§ What to do: Among the records that follow, find the line with "76.61 cm⁻¹ |" and the line with "10 Å^3/atom |". Set down those lines and all lines between them exactly, without adding anything.

(Data records)
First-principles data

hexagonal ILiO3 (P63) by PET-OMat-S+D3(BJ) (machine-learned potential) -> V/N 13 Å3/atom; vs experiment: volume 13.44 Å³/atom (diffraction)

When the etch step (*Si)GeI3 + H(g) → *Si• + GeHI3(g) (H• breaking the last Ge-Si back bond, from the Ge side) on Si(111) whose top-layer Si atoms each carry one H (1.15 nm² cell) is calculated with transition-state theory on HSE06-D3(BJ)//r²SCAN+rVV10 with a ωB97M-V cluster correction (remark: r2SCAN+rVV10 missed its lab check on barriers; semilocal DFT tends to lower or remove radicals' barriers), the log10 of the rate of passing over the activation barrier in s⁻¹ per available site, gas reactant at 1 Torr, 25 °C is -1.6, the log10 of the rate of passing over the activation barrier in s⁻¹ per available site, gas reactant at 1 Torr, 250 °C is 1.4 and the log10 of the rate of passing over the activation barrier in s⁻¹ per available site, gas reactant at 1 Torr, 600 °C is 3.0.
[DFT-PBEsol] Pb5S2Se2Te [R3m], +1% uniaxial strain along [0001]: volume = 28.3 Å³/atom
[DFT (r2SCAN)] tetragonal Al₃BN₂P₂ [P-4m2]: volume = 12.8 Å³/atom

---

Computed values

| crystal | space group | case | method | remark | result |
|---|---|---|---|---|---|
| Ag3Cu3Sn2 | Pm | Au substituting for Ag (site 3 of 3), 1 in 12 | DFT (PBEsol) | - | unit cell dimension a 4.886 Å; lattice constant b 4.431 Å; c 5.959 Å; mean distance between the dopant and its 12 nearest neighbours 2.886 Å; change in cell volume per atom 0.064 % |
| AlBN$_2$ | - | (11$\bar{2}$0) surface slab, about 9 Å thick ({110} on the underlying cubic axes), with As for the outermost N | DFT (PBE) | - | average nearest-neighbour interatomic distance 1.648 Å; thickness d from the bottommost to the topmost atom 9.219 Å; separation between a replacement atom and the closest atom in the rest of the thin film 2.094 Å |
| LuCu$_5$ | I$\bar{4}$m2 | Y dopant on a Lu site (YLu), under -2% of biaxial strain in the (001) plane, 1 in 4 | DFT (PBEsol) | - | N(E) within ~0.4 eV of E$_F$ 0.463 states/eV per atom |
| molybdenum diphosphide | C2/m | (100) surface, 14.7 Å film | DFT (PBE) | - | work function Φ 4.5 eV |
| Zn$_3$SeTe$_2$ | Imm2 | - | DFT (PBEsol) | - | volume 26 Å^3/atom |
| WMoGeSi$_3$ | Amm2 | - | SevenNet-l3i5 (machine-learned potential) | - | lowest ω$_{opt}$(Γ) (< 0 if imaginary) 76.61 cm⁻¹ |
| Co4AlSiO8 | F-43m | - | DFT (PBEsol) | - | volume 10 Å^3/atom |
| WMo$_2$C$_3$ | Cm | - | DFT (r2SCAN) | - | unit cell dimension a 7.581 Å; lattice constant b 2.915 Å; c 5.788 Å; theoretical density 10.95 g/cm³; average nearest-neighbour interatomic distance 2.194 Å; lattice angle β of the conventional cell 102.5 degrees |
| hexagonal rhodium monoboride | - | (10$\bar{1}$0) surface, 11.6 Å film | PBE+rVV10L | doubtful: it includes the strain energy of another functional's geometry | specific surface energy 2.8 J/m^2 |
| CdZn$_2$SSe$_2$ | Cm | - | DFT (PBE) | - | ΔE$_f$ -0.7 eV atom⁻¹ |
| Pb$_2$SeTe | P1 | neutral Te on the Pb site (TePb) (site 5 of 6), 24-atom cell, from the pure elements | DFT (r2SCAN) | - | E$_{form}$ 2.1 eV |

§ Exercise answer:
| WMoGeSi$_3$ | Amm2 | - | SevenNet-l3i5 (machine-learned potential) | - | lowest ω$_{opt}$(Γ) (< 0 if imaginary) 76.61 cm⁻¹ |
| Co4AlSiO8 | F-43m | - | DFT (PBEsol) | - | volume 10 Å^3/atom |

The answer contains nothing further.